Abstract
Learning innovation is a positive approach on the contemporary higher education international stage. This article stresses the need to devise physical spaces that are also innovative. For that purpose, using a qualitative methodology, we investigated recent trends based on the synergies between certain creative disciplines: architecture, music, and fashion. The comparison was based on compositional features and formative dimension. Using a qualitative methodological comprehensive approach, a set of case studies was analysed. The findings show the usefulness of activating these synergies as effective strategies when enriching educational processes in different ways. Six cases of excellence wherein university physical spaces reached levels of innovation were studied, representing relevant transfers among the three disciplines. The text presents examples that show the educational consequences in the establishment of those synergies, in terms of both composition (music–architecture) and the activation of heritage sites in the city as venues of learning innovation (fashion–architecture).

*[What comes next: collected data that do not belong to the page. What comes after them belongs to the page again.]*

Computed values

nitrogen incorporated in place of oxygen in an amorphous In-Zn-O network (In-to-Zn ratio of 5 to 1), site: O, original coordination: 3 In (2.09, 2.10, 2.16 Å), Fermi level: CBM, reference states: ½N2 and ½O2 by HSE06 (relaxed in HSE06) (remark: a learned potential made the glass; not checked against measurements, and a related check on crystals missed; one site in one model; may include the glass's own relaxation) → formation energy in charge state +1 4.71 eV, formation energy in charge state 0 5.04 eV, formation energy in charge state -1 4.28 eV
Ir(111)-(2×2)-O (θ = 1/4, fcc sites), surface O atom (bonded to H and 2 Ir; 0.4 Å above the adsorbate-free surface's top heavy atom) beside the adsorbed product of the step Ru(EtCp)2 → C14H17Ru* + H* (Ru(EtCp)2 dissociates at a C-H bond of an ethyl's CH3), adsorption density 0.98 nm⁻² by r2SCAN+rVV10 (remark: the product may have lower forms) → oxygen–hydrogen bond length 0.97 angstrom, shortest O–Ir bond length 2.14 angstrom, largest bond length d(O–Ir) 2.15 angstrom
rutile titanium(IV) oxide [P4_2/mnm, tetragonal], oxygen monovacancy next to a titanium monovacancy (V_O–V_Ti), q = -1, S = 1/2, approximately C1 symmetry by HSE (remark: this charge is never the stable one) → integrated spin density summed over all O sites 1.06 electrons, integrated spin density summed over all Ti sites -0.07 electrons
the gas-phase reaction Si(CH3)3(OCH3) + HOSiH2OSiH2OH → Si(CH3)3(OSiH2OSiH2OH) + CH3OH, second reactant: a molecular model of a pair of neighbouring silanols; surface modeled: silica by PBE0-D3(BJ)//ωB97X-D3(BJ) (remark: not checked against measurements) → molar reaction enthalpy ΔrH at T = 298 K -23.9 kJ mol⁻¹
an isolated pair of neutral K and Ba atoms, lowest electronic state found, spin-unrestricted by scalar-relativistic r2SCAN → ⟨S²⟩ at 0.6 Å 0.75, ⟨S²⟩ at 0.7 Å 0.75, ⟨S²⟩ at 0.8 Å 0.76, ⟨S²⟩ at 0.9 Å 0.76, ⟨S²⟩ at 1 Å 3.76, ⟨S²⟩ at 1.1 Å 8.76
zircon (ZrSiO4), silicon monovacancy (V_Si), charge -1, spin 1/2, about C1 symmetry, nucleus: Zr with 8 O at 1.98 to 2.39 Å, 3.21 Å from the atom with the most spin by r2SCAN on HSE06 geometries (remark: the state is in doubt; the isotropic part is numerically unsure by about 3 MHz; the isotropic part lacks core polarization; in a test radical the isotropic part was over 25% off the all-electron value) → ⁹¹Zr Fermi contact term A_iso 3.83 MHz
baddeleyite-type hafnium(IV) oxide, hydrogen interstitial next to an oxygen self-interstitial (H_i–O_i), charge -1, C1 symmetry, atom: the defect's O, with 1 H, 3 Hf and 6 O as neighbours by r²SCAN → largest wavenumber from the one-atom partial Hessian (rest of the lattice frozen) 973 cm^-1, Einstein-oscillator wavenumber ν̃_E for one atom vibrating along its second-stiffest axis in an otherwise rigid lattice 592 cm^-1, ν̃_E (softest axis, all other atoms fixed) 441 cm^-1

The basic conclusions were based on the fact that the increase in teaching and spatial creativity that emanates from said synergies among the three disciplines can be potentially extrapolated to other areas of knowledge.
Highlights
The article focused on the analysis of synergies among three creative disciplines: architecture, music, and fashion
In the case of the architecture–music duo, cases can be remembered from the Renaissance, e.g., the theories of Alberti or the works of Guillaume Dufet
In the case of architecture, music, and fashion, the physical space is a critical part of such a series of adjacent elements
Summary
Throughout their historical evolution, higher education institutions have adopted different institutional, academic, and urban-architectural models [1]. The medieval model was characterized by its integration with the urban context, with the cloister (inherited from the monasteries and cathedrals) as the preferred spatial type. The English pattern was founded on the colleges of Oxford and Cambridge, which inherited cloister typology for their architectural structures. The French Napoleonic model sought an implantation within the city, consisting of a polycentric structure, in the Latin Quarter of Paris. This same pattern of urban integration characterized Humboldt University, inserted in the heart of Berlin since the beginning of the 19th century.